Historia de la revista
Oral History emerged as an organised field in the mid-twentieth century, especially with the project launched by Allan Nevins at Columbia University in 1948, initially aimed at preserving the testimonies of public figures. Very soon, however, it ceased to be merely a technique for collecting the memories of elites and became a central tool in the renewal of social history. Its main problems were identified from the outset: the subjectivity of memory, silences, the distortion of recollection, the influence of the present on narration, and the weight of the relationship between interviewer and interviewee. Yet these very limits also became part of its value. Oral history not only makes it possible to recover facts absent from other sources, but also to access experiences, emotions, languages, identities and ways of shaping the past that written documents rarely capture. Its first major developments were linked to labour history, women’s history, the history of minorities, exile, war and subaltern subjects.
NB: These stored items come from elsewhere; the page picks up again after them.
Calculated properties

Sm3Zn11 [Immm, No. 71] / r2SCAN / elastic constant (C11) 163 GPa / elastic constant (C12) 65.3 GPa / elastic constant (C13) 25.7 GPa / elastic constant (C22) 112 GPa / elastic constant (C23) 65.9 GPa / elastic constant (C33) 146 GPa
Zr4GeN2 [Cmcm, No. 63] / r2SCAN / elastic constant (C11) 292 GPa / elastic constant (C12) 126 GPa / elastic constant (C13) 127 GPa / elastic constant (C22) 272 GPa / elastic constant (C23) 137 GPa / elastic constant (C33) 299 GPa
LaNi2Ir3 [P6/mmm, No. 191] / r2SCAN / elastic constant (C11) 327 GPa / elastic constant (C12) 174 GPa / elastic constant (C13) 141 GPa / elastic constant (C33) 364 GPa / elastic constant (C44) 97.0 GPa
Ca2BiInO6 [P2_1/c, No. 14] / r2SCAN / elastic constant (C46) 0.3 GPa
Sc2ZrTe4 [C2/m, No. 12] / r2SCAN+rVV10 / elastic constant (C11) 125 GPa / elastic constant (C12) 41.2 GPa / elastic constant (C13) 21.0 GPa / elastic constant (C22) 89.1 GPa / elastic constant (C23) 28.8 GPa / elastic constant (C33) 104 GPa
Ce2RhIn8 [P4/mmm, No. 123] / r2SCAN / elastic constant (C11) 122 GPa / elastic constant (C12) 38.0 GPa / elastic constant (C13) 40.4 GPa / elastic constant (C33) 116 GPa / elastic constant (C44) 42.6 GPa / elastic constant (C66) 39.5 GPa
Ti2VO6 [Pnnm, No. 58] / r2SCAN+U / elastic constant (C11) 181 GPa / elastic constant (C12) 87.9 GPa / elastic constant (C13) 127 GPa / elastic constant (C22) 381 GPa / elastic constant (C23) 113 GPa / elastic constant (C33) 311 GPa
Cr3O8 [C2/m] / r2SCAN+U+rVV10 / elastic constant (C11) 55.9 GPa / elastic constant (C12) 42.5 GPa / elastic constant (C13) 21.1 GPa / elastic constant (C22) 207 GPa / elastic constant (C23) 8.7 GPa / elastic constant (C33) 28.8 GPa
Mg2Pd3Cu3 [Pmmm] / r2SCAN / elastic constant (C44) 84.6 GPa / elastic constant (C55) 83.7 GPa / elastic constant (C66) 73.5 GPa
LaIrIn [P-62m, No. 189] / r2SCAN / elastic constant (C11) 136 GPa / elastic constant (C12) 78.3 GPa / elastic constant (C13) 87.6 GPa / elastic constant (C33) 141 GPa / elastic constant (C44) 41.9 GPa
NaZr2TiF11 [C2/m, No. 12] / r2SCAN+U / elastic constant (C44) 24.3 GPa / elastic constant (C55) 53.8 GPa / elastic constant (C66) 10.6 GPa / elastic constant (C15) 29.4 GPa / elastic constant (C25) -20.1 GPa / elastic constant (C35) -48.0 GPa
Ag5In2O6 [P-31m] / r2SCAN / elastic constant (C11) 151 GPa / elastic constant (C12) 116 GPa / elastic constant (C13) 89.0 GPa / elastic constant (C33) 254 GPa / elastic constant (C44) 11.0 GPa / elastic constant (C15) -2.7 GPa
GaGe2Sb [I-42d, No. 122] / r2SCAN+rVV10 / elastic constant (C11) 97.8 GPa / elastic constant (C12) 42.2 GPa / elastic constant (C13) 40.5 GPa / elastic constant (C33) 99.1 GPa / elastic constant (C44) 50.0 GPa / elastic constant (C66) 50.7 GPa
NdTeCl [P4/nmm, No. 129] / r2SCAN+rVV10 / elastic constant (C11) 100 GPa / elastic constant (C12) 53.8 GPa / elastic constant (C13) 43.0 GPa / elastic constant (C33) 122 GPa / elastic constant (C44) 31.7 GPa / elastic constant (C66) 50.9 GPa
Bi3ScSe6 [P2_1/m, No. 11] / r2SCAN+rVV10 / elastic constant (C44) 6.8 GPa / elastic constant (C55) 10.8 GPa / elastic constant (C66) 10.2 GPa / elastic constant (C15) 2.0 GPa / elastic constant (C25) 3.8 GPa / elastic constant (C35) -0.2 GPa
rubidium tetrafluoroaurate [I4/mcm, No. 140] / r2SCAN / elastic constant (C11) 26.0 GPa / elastic constant (C12) 17.0 GPa / elastic constant (C13) 22.1 GPa / elastic constant (C33) 44.4 GPa / elastic constant (C44) 10.3 GPa / elastic constant (C66) 9.0 GPa
YMg2Pd [Cmcm] / r2SCAN / elastic constant (C44) 32.0 GPa / elastic constant (C55) 52.0 GPa / elastic constant (C66) 23.9 GPa
Y2Ni4RhGe3 [P-4m2, No. 115] / r2SCAN / elastic constant (C11) 184 GPa / elastic constant (C12) 100 GPa / elastic constant (C13) 135 GPa / elastic constant (C33) 188 GPa / elastic constant (C44) 49.8 GPa / elastic constant (C66) 43.4 GPa
CaFe2O4-type BaLa2O4 / r2SCAN / elastic constant (C11) 107 GPa / elastic constant (C12) 67.7 GPa / elastic constant (C13) 43.2 GPa / elastic constant (C22) 207 GPa / elastic constant (C23) 79.9 GPa / elastic constant (C33) 149 GPa
Rb3TlCl6 [P21/c] / r2SCAN+rVV10 / elastic constant (C46) -0.8 GPa
V6RuPd [Pm-3, No. 200] / r2SCAN / elastic constant (C11) 420 GPa / elastic constant (C12) 130 GPa / elastic constant (C44) 84.6 GPa
ordered PtTe0.5Se1.5 [C2/m, No. 12] / r2SCAN+rVV10 / elastic constant (C44) 29.3 GPa / elastic constant (C55) 32.4 GPa / elastic constant (C66) 25.2 GPa / elastic constant (C15) -22.2 GPa / elastic constant (C25) -15.2 GPa / elastic constant (C35) -31.0 GPa
La3PtIn [C2/m, No. 12] / r2SCAN / elastic constant (C46) 4.6 GPa
BaAu6Al [R-3m, No. 166] / r2SCAN / elastic constant (C11) 138 GPa / elastic constant (C12) 77.2 GPa / elastic constant (C13) 61.8 GPa / elastic constant (C33) 115 GPa / elastic constant (C44) 7.4 GPa / elastic constant (C14) -0.9 GPa
Y2PtCuAl4 [Amm2, No. 38] / r2SCAN / elastic constant (C44) 63.1 GPa / elastic constant (C55) 64.2 GPa / elastic constant (C66) 106 GPa
NiPtS4 [P2/m, No. 10] / r2SCAN+rVV10 / elastic constant (C11) 183 GPa / elastic constant (C12) 56.9 GPa / elastic constant (C13) 14.3 GPa / elastic constant (C22) 174 GPa / elastic constant (C23) 16.8 GPa / elastic constant (C33) 36.0 GPa
BiGaTi2S6 [P21/m] / r2SCAN / elastic constant (C44) 27.6 GPa / elastic constant (C55) 15.8 GPa / elastic constant (C66) 22.0 GPa / elastic constant (C15) 2.6 GPa / elastic constant (C25) -0.9 GPa / elastic constant (C35) -4.2 GPa
Ca8Ag2Ga [C2/m] / r2SCAN / elastic constant (C11) 40.5 GPa / elastic constant (C12) 16.5 GPa / elastic constant (C13) 17.8 GPa / elastic constant (C22) 44.9 GPa / elastic constant (C23) 19.6 GPa / elastic constant (C33) 43.5 GPa
MgCuAgZn [F-43m] / r2SCAN / elastic constant (C11) 107 GPa / elastic constant (C12) 87.7 GPa / elastic constant (C44) 59.2 GPa
MgNiCu [Imma, No. 74] / r2SCAN / elastic constant (C44) 68.8 GPa / elastic constant (C55) 65.3 GPa / elastic constant (C66) 44.8 GPa
Zn3Ga3Al2 [P-1, No. 2] / r2SCAN / elastic constant (C24) 11.1 GPa / elastic constant (C25) 1.9 GPa / elastic constant (C26) 6.6 GPa / elastic constant (C34) 3.3 GPa / elastic constant (C35) 12.2 GPa / elastic constant (C36) -6.9 GPa
C6H10Cl2N2O [P-1, No. 2] / r2SCAN+rVV10 / elastic constant (C44) 7.1 GPa / elastic constant (C55) 14.9 GPa / elastic constant (C66) 10.5 GPa / elastic constant (C14) 3.2 GPa / elastic constant (C15) -10.0 GPa / elastic constant (C16) -3.0 GPa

Computed values

8H-silicon carbide, manganese substitutional on silicon (site 2 of 4), 3.12% Mn substitution | AM05 | net spin moment of the cell: 3 μB | largest spin moment on one atom: 2.351 μB
BrCuH6N2 (space group C2/c), germanium substitutional on nitrogen, 1 in every 12 substituted | DFT-LDA (remark: doubtful: the moment doesn't fit the electron count, so bands are partly filled on this k-mesh) | net spin moment of the cell: 0.539 μB | largest spin moment on one atom: 0.104 μB
aluminum nitride (AlN), silver substitutional on aluminum, 1 in every 36 substituted | HLE16 | net spin moment of the cell: 1.996 μB | largest spin moment on one atom: 0.380 μB
CoAg3C6N6 (space group P-31m), neutral Ag vacancy, 32-atom cell | PBEsol+U | net spin moment of the cell: 1 μB | largest spin moment on one atom: 0.243 μB
AlNO2Zn2 (space group Cmc2_1), copper substitutional on zinc, 1 in every 12 substituted | DFT (PBEsol) | net spin moment of the cell: 1 μB | largest spin moment on one atom: 0.497 μB
CdNa2STe (space group P3m1), nitrogen substitutional on sulfur, 16.7% N substitution | PBEsol+D3 | net spin moment of the cell: 1 μB | largest spin moment on one atom: 0.792 μB
Li2MnO6Te (space group R3), niobium substitutional on tellurium, 1 in every 4 substituted | SCAN+rVV10 | net spin moment of the cell: 11 μB | largest spin moment on one atom: 2.698 μB
In2Ga5P3Sb4 (space group Cm), O substituting for P (next to 4 In), 1 in 9 | HSE06 hybrid DFT (remark: doubtful) | net spin moment of the cell: 0.500 μB | largest spin moment on one atom: 0.037 μB
IrLa6O12 (space group R-3), neutral lanthanum vacancy defect, 38-atom supercell | DFT (PBEsol) | net spin moment of the cell: 3 μB | largest spin moment on one atom: 0.718 μB
MnB2GeO6 (space group R-3), neutral Mn vacancy, 40-atom cell | DFT-LDA | net spin moment of the cell: 13 μB | largest spin moment on one atom: 4.021 μB
Cs3PoSe (space group P-6), neutral polonium vacancy defect (site 2 of 2), 30-atom supercell | DFT (PBEsol) (remark: doubtful: the moment doesn't fit the electron count, so bands are partly filled on this k-mesh) | net spin moment of the cell: 0.936 μB | largest spin moment on one atom: 0.015 μB
glaserite-type NaO8Rb3Ru2, neutral oxygen vacancy defect (2-fold site), 42-atom supercell | r2SCAN+D3(BJ)-ATM | net spin moment of the cell: 12 μB | largest spin moment on one atom: 1.012 μB
Fe3Ir13 (space group Amm2), neutral iridium vacancy defect (site 2 of 7), 32-atom supercell | DFT (PBEsol) (remark: doubtful) | net spin moment of the cell: 11.87 μB
lithium orthoniobate (Li3NbO4) (space group I-43m), cadmium substitutional on lithium, 1 in every 12 substituted | AM05 | net spin moment of the cell: 0.999 μB | largest spin moment on one atom: 0.544 μB
silver carbonate (Ag2CO3) (space group P2_1/m), cobalt substitutional on carbon, 1 in every 6 substituted | SOGGA11 (remark: doubtful: the moment doesn't fit the electron count, so bands are partly filled on this k-mesh) | net spin moment of the cell: 3.83 μB | largest spin moment on one atom: 2.534 μB
vysotskite (palladium sulfide), chromium substitutional on palladium (site 2 of 3), 1 in every 16 substituted | r2SCAN+rVV10 | net spin moment of the cell: 4 μB | largest spin moment on one atom: 3.424 μB
scandium(III) selenide (Sc2Se3) (space group C2/c), titanium substitutional on scandium (site 1 of 2), 1 in every 12 substituted | DD-r2SCANH | net spin moment of the cell: 1 μB | largest spin moment on one atom: 0.862 μB
BaO4Sc2 (space group Cmcm), nitrogen substitutional on oxygen (next to 3 Sc), 1 in every 24 substituted | r2SCAN meta-GGA | net spin moment of the cell: 1 μB | largest spin moment on one atom: 0.696 μB
WMo3 (space group Fm-3m), Mn substituting for Mo (next to 8 Mo), 1 in 24 | r2SCAN+rVV10 (remark: doubtful: the moment doesn't fit the electron count, so bands are partly filled on this k-mesh) | net spin moment of the cell: 3.219 μB | largest spin moment on one atom: 3.495 μB
Br4NbORb (space group C2), barium substitutional on rubidium, 1 in every 4 substituted | r2SCAN+rVV10 | net spin moment of the cell: 1 μB | largest spin moment on one atom: 0.229 μB
lanthanum diphosphide (LaP2) (space group Cc), samarium substitutional on lanthanum (site 2 of 4), 1 in every 8 substituted | DFT (PBEsol) | net spin moment of the cell: 5.001 μB | largest spin moment on one atom: 5.371 μB
CdMg2Se3 (space group Cc), arsenic substitutional on selenium (site 2 of 3), 1 in every 18 substituted | r2SCAN+rVV10 | net spin moment of the cell: 1 μB | largest spin moment on one atom: 0.419 μB
MgPbSn2Te4 (space group P2/m), antimony substitutional on lead, 1 in every 4 substituted | N12 (remark: doubtful) | net spin moment of the cell: 0.101 μB | largest spin moment on one atom: 0.016 μB
Al3Ga2In2P7 (space group R3m), neutral indium vacancy defect (site 1 of 2), 42-atom supercell | LAK (remark: doubtful: the moment doesn't fit the electron count, so bands are partly filled on this k-mesh) | net spin moment of the cell: 1.214 μB | largest spin moment on one atom: 0.383 μB
Cd2Hg5Te7 (space group I-4m2), neutral Cd vacancy, 28-atom cell | TM (remark: doubtful: the moment doesn't fit the electron count, so bands are partly filled on this k-mesh) | net spin moment of the cell: 0.587 μB | largest spin moment on one atom: 0.067 μB
AuKTe (space group P6_3/mmc), antimony substitutional on tellurium, 1 in every 8 substituted | r2SCAN meta-GGA (remark: doubtful) | net spin moment of the cell: 0.331 μB | largest spin moment on one atom: 0.038 μB
La3NTe3 (space group C2/m), P substituting for Te (next to 5 La and 1 Te), 16.7% P | DFT (PBEsol) | net spin moment of the cell: 1 μB | largest spin moment on one atom: 0.307 μB
As2Ga6InP5 (space group R3m), neutral gallium vacancy defect (site 3 of 6), 42-atom supercell | r2SCAN+D3(BJ)-ATM (remark: doubtful: the moment doesn't fit the electron count, so bands are partly filled on this k-mesh) | net spin moment of the cell: 0.867 μB | largest spin moment on one atom: 0.065 μB
KLa2O6Ta (space group R3), titanium substitutional on tantalum, 1 in every 4 substituted | TASK | net spin moment of the cell: 1 μB | largest spin moment on one atom: 0.282 μB
4Hb-tantalum diselenide, nickel substitutional on tantalum (site 2 of 2), 1 in every 12 substituted | HISS (remark: doubtful: the cells may be in different spin or electronic states, so their differences needn't come from the stated change) | net spin moment of the cell: 4.906 μB
zircon-type lutetium orthovanadate (space group I4_1/amd), silver substitutional on lutetium, 1 in every 6 substituted | PBEsol+SOC (remark: doubtful: the moment doesn't fit the electron count, so bands are partly filled on this k-mesh) | net spin moment of the cell: 1.834 μB | largest spin moment on one atom: 0.490 μB | largest orbital moment on one atom, in size: 0.246 μB
zinc indium selenide (ZnIn2Se4), lithium substitutional on zinc in a sheet, 1 in every 4 substituted | r2SCAN+D3(BJ) (remark: doubtful: the moment doesn't fit the electron count, so bands are partly filled on this k-mesh) | net spin moment of the cell: 0.601 μB | largest spin moment on one atom: 0.111 μB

In Spain, its introduction came later, but it proved fundamental for the study of the recent past. Among the pioneering works, Ronald Fraser stands out unquestionably, as his book Recuérdalo tú y recuérdalo a otros brought together hundreds of testimonies on the Spanish Civil War and opened a decisive path in the systematic use of interviews to study the lived experience of the conflict. This collection was later deposited in the Arxiu Històric de la Ciutat de Barcelona. Alongside Fraser, Mercedes Vilanova played a central role in consolidating Oral History in Spain. In this process, the founding of the journal Historia y Fuente Oral in 1989, later renamed Historia, Antropología y Fuentes Orales, was crucial. The trajectory of HAFO was decisive because it provided stability to a space for methodological and theoretical debate, connected Spanish Oral History with international discussions, and opened the field to a broader dialogue with anthropology, sociology and gender studies. It was not merely a specialised journal, but a platform of academic legitimation for a way of doing history that still had to defend its place against more documentary and positivist traditions. At the same time, pioneering projects for the collection and preservation of testimonies and memories began to emerge in different territories. In addition to the Ronald Fraser collection, the role of Mercedes Vilanova and Cristina Borderías in Barcelona should be highlighted, as well as the Archivo de la Memoria of the Experiencia Moderna group, focused on preserving life stories and recent memories. In Galicia, an important precedent was HISTORGA, promoted by Isaura Varela, Marc Wounter and Xurxo Pantaleón at the Universidade de Santiago de Compostela, one of the first systematic Oral History efforts on recent Galician history. This was joined by other pioneering or very early projects, such as the Arxiu de la Paraula of the Museu de la Paraula and various university, trade union, local and memorial collections that expanded the use of testimonies in the study of the Civil War, Francoism, exile, the transition, and workers’ and neighbourhood memories. Although they were not always developed strictly under the label of “Oral History”, all of them helped to broaden the archive of experience and to legitimise testimony as a source of historical knowledge.
Despite this, and despite the growing use of oral sources by history, sociology, anthropology, social psychology and political science, Oral History in the Iberian sphere has not yet achieved the degree of institutional and disciplinary consolidation that it has reached elsewhere. In Latin America, for example, its development has been closely linked to the study of the margins of history, the memories of violence, decolonial approaches and the recovery of historically subalternised subjects. In the Anglo-Saxon world, meanwhile, it has achieved much stronger institutional consolidation, with associations, journals, archives and stable programmes for decades. Particularly important in this development has been the International Oral History Association, founded in 1996, whose aim has been to promote research, preservation and international exchange around Oral History, strengthening its transnational and interdisciplinary dimension.
It is precisely in this context, and in the face of the wide use of testimonies in Iberian historiography without the existence of a sufficiently solid and stable space to articulate this field, that this journal is born. Its purpose clearly connects with what Historia, Antropología y Fuentes Orales represented, but it also seeks to respond to the current challenges of research. The journal was established in 2026 through the Institute of Contemporary Studies, Politics and Governance, directed by Álvaro Ribagorda, and the Julio Caro Baroja Institute of Historiography, directed by Laura Branciforte, both at Universidad Carlos III de Madrid. Its creation is also linked to the impetus of the Iberian Oral History Network, a project initiated by Miren Llona in 2023. This network has been playing a central role in revitalising Oral History in the Iberian sphere, and its synergy with the initiative led by Francisco Leira, supported by both institutes, made the launch of the journal possible.
RIHO – Revista Interdisciplinar de Historia Oral thus emerges as a meeting place between disciplines and with a clear commitment to historiographical renewal. Its aim is to provide a space in which to learn about and discuss the main Oral History archive projects, teaching innovation initiatives working with interviews, memory and testimony, and the most relevant studies using oral sources in history, sociology, anthropology, social psychology or political science. In short, it seeks to strengthen a field that already exists in research practice, but which still requires greater institutional, methodological and editorial articulation in the Iberian sphere.